Right now, his team's battle is the one to avoid finishing last in the West, and it looks like a tight race.
3. New England's results don't matter a great deal at the moment
Despite being just two points better off than the Timbers, the New England Revolution is sitting pretty in fourth place in the East, one point behind fourth-placed Toronto.
The Revs are on the right side of the line, and have the benefit of being in a Conference where 23 points puts them a full three points above sixth place.
That means the Revs have a cushion, as well as a game or two in hand, over most of the teams in the East.
If New England's five game losing streak extends to seven matches (because their next two are on the road in LA and Dallas) it won't matter too much in terms of playoff contention.
The Revs worst-case scenario in the short term is they roll into their last 15 games of the season about three points outside the playoff spots in the East, with nine of those 15 to play at home.
4. Seattle hasn't got away...yet
The Sounders won again this week. They have a seven point lead at the top of the Supporters' Shield table. They have now won six of their last eight. They have won with big names like Clint Dempsey (who scored this week), and without them.
There are three teams currently, just about, lurking within range of Seattle.
D.C. United is second in the table, and matching the Sounders point for point in the last four games. Toronto FC just won its first match in its last four attempts, but has so many games in hand that is could pull within five of Seattle if it manages to win them all.
And LA Galaxy won - just - against RSL, to stretch its unbeaten streak to seven matches. Like Toronto, the Galaxy could be merely five points adrift of the Sounders if it wins its games in hand.
So the Sounders haven't broken loose quite as definitively as the table might suggest. They are, however, solid and deserved favorites for the Shield as the season moves into its second half.
5. Set the target for the Shield at 62 points
The Sounders are setting the pace, so the Sounders get to dictate what counts as an achievable total to win the Shield.

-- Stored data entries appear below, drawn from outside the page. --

Simulation summary

SnZnAsSb (space group No. 24) by PET-OMAD-S (machine-learned potential) => softest optical mode frequency at q = 0 (negative if unstable) 49.48 1/cm, orientation-averaged phonon thermal conductivity at room temperature 7.249 W m⁻¹ K⁻¹, average κ$_L$ at room temperature (isotopically pure) 7.365 W m⁻¹ K⁻¹
BeCu2SiS4 (space group I-42m) by GGA-PBEsol => softest optical mode frequency at q = 0 (negative if unstable) 107.5 1/cm, direction-averaged optical dielectric constant 7.510, directionally averaged long-wavelength refractive index 2.740
Ga$_4$In$_2$P$_3$As$_3$ (space group No. 156) by r²SCAN => softest optical mode frequency at q = 0 (negative if unstable) 37.61 1/cm, orientation-averaged phonon thermal conductivity at room temperature 20.37 W m⁻¹ K⁻¹, lattice contribution to the thermal conductivity normal to the c axis at room temperature 23.39 W m⁻¹ K⁻¹, average κ$_L$ at room temperature (isotopically pure) 20.70 W m⁻¹ K⁻¹
AlGaB$_2$P$_4$ (space group No. 38), -3% biaxial strain in the (001) plane by GGA-PBEsol => softest optical mode frequency at q = 0 (negative if unstable) 91.58 1/cm
VWRhNi (space group Pmmm) by HSE => softest optical mode frequency at q = 0 (negative if unstable) 140.3 1/cm
ZnNiRuZr (space group No. 216) by GGA-PBEsol => softest optical mode frequency at q = 0 (negative if unstable) 176.1 1/cm, EPC constant λ 0.136, electronic mean free path ℓ at room temperature 14.28 nm
MnTiF6 (space group Fm-3m) by HSE => softest optical mode frequency at q = 0 (negative if unstable) 14.49 1/cm
Ga$_2$Au$_3$Ba (space group No. 191), on the lattice of BaPd3Ga2 by r²SCAN => softest optical mode frequency at q = 0 (negative if unstable) 48.05 1/cm, basal-plane resistivity due to electron-phonon scattering at room temperature 51.71 μΩ-cm, c-axis ρ$_e$-ph at room temperature 21.80 μΩ-cm, EPC constant λ 0.841, electronic mean free path ℓ at room temperature 4.113 nm
NbSrNO$_2$ (space group No. 99) by GGA-PBEsol => softest optical mode frequency at q = 0 (negative if unstable) 129.1 1/cm
lanthanum niobate (space group No. 125) by HSE => softest optical mode frequency at q = 0 (negative if unstable) 40.66 1/cm
HfSSe (space group P3m1), -2% biaxial strain in the (0001) plane by rVV10 => softest optical mode frequency at q = 0 (negative if unstable) 15.10 1/cm
ScBa$_2$O$_3$F (space group No. 129), -2.4% uniaxial strain along [001] by r²SCAN => softest optical mode frequency at q = 0 (negative if unstable) 43.66 1/cm
ZnIrBa$_2$N (space group No. 123) by N12 => softest optical mode frequency at q = 0 (negative if unstable) -42.13 1/cm
Ag$_2$PtHf (space group No. 139) by GGA-PBEsol => softest optical mode frequency at q = 0 (negative if unstable) 99.05 1/cm, basal-plane resistivity due to electron-phonon scattering at room temperature 23.79 μΩ-cm, c-axis ρ$_e$-ph at room temperature 69.41 μΩ-cm, EPC constant λ 0.349, electronic mean free path ℓ at room temperature 8.025 nm
W$_3$Al$_2$Ta (space group No. 123) by GGA-PBEsol => softest optical mode frequency at q = 0 (negative if unstable) 100.6 1/cm
GeSi2 (space group P-3m1), -3% biaxial strain in the (0001) plane by GGA-PBEsol => softest optical mode frequency at q = 0 (negative if unstable) 70.87 1/cm, orientation-averaged phonon thermal conductivity at room temperature 61.10 W m⁻¹ K⁻¹, lattice contribution to the thermal conductivity normal to the c axis at room temperature 66.66 W m⁻¹ K⁻¹, c-axis phonon thermal conductivity κ$_{ph}$ at room temperature 49.99 W m⁻¹ K⁻¹, average κ$_L$ at room temperature (isotopically pure) 69.69 W m⁻¹ K⁻¹
In$_3$Sc$_6$CdMg$_2$ (space group No. 12), -1.2% biaxial strain in the (100) plane by r²SCAN => softest optical mode frequency at q = 0 (negative if unstable) 63.27 1/cm
chalcopyrite AgInSe2 (space group I-42d) by WC => softest optical mode frequency at q = 0 (negative if unstable) 16.74 1/cm
Zn$_2$Au$_3$CdMg$_2$ (space group No. 71) by SevenNet-0 (machine-learned potential) => softest optical mode frequency at q = 0 (negative if unstable) 23.62 1/cm
Sn$_3$S$_2$Se$_4$ (space group No. 164), +1.5% biaxial strain in the (0001) plane by DFT-LDA (remark: doubtful: it relaxed to a cell whose proportions differ from the given one's by over 8%) => softest optical mode frequency at q = 0 (negative if unstable) 22.74 1/cm
ZrHfCa$_2$P$_4$ (space group No. 10) by HSE => softest optical mode frequency at q = 0 (negative if unstable) 82.70 1/cm
Mg7S2Se3Te2 (space group R3m), -1% biaxial strain in the (0001) plane by GGA-PBEsol => softest optical mode frequency at q = 0 (negative if unstable) 21.03 1/cm
CsPOBrCl$_3$ (space group No. 1) by GGA-PBEsol => softest optical mode frequency at q = 0 (negative if unstable) 34.96 1/cm, direction-averaged optical dielectric constant 3.013, directionally averaged long-wavelength refractive index 1.736
Zn$_3$CdTe$_4$ (space group No. 115), +1.6% biaxial strain in the (001) plane, other dimensions held by r²SCAN => softest optical mode frequency at q = 0 (negative if unstable) 39.77 1/cm, direction-averaged optical dielectric constant 7.868, directionally averaged long-wavelength refractive index 2.805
Simulation summary

formula & symmetry & case & theory & remark & result \\
\hline
monoclinic Mo-Al compound MoAl₄ & #8 & Ge_{Al} center (site 1 of 7), 1 in 24 & WC & - & density of electronic states g(E) within roughly 0.4 eV on either side of the Fermi level 0.309 states/eV per atom \\
hexagonal strontium ruthenium oxide (SrRu₂O₆) & #193 & (101̄1) facet, 4.1 Å film & DFT (PBEsol) & - & IP 5.5 eV \\
trigonal Ga₂GeO₆Zn & #164 & - & r2SCAN meta-GGA & - & lattice parameter a 3.017 Å; c-axis lattice parameter 14.24 Å \\
3R-niobium diselenide & - & Bi_{Se} center (site 1 of 2), 1 in 32 & BEEF-vdW & doubtful: the cells may differ in a second way, such as a distortion that only some of them made, so their differences needn't come from the stated change & density of electronic states g(E) within roughly 0.4 eV on either side of the Fermi level 0.657 states/eV per atom \\
tetragonal Mg-Hf-Ga compound Mg₂HfGa₅ & #139 & (100) facet, 10.0 Å film & r2SCAN meta-GGA & - & avg. NN distance r_NN 2.850 Å; geometric slab thickness excluding atomic radii 8.810 Å; shortest interatomic distance 2.746 Å \\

After 18 games, Seattle has 38 points. Mathematically, no other team in the league can reach that many points after that many games. Clearly, for any team other than Seattle to win the Shield, the Sounders must hit a losing streak at the same time as a challenger emerges with a sustained winning streak.
Might happen; might not.
The Sounders probably will slow down: 2.11 points per game would be an unprecedented pace for a team to sustain over a 34 game season. Since 2011, when MLS moved to a 34 game schedule, the highest ppg average for any team over a full season was LA Galaxy's 67-point (1.97 ppg) effort in that very first year of the longer schedule.
Right now, with almost half the season left, a lot can happen. Still, one can look at Seattle's points total and see where the team would get too if it cooled off a little in the second half of its year. If the Sounders average 1.5 points over their remaining 16 games (i.e. win one, lose one - effectively, the average every MLS team aims for at the start of the year, given the persistent home advantage most sides expect to enjoy in this league), they'll pick up another 24 points - for a total of 62 points.
So that's the line in the sand for the Shield right now: 62 points.
The Sounders current pace would see them end the season with more like 72 points. But every team runs into issues with injuries, inspired opponents, or simply a bit of bad luck with the referees.
And 62 looks like plenty to win the Shield at the moment. The two teams with the most games left in the season - LA and Toronto - would need to average 2 points a game to get there. D.C. would need 1.94 ppg. It's an imposing target for every team in the league, except Seattle.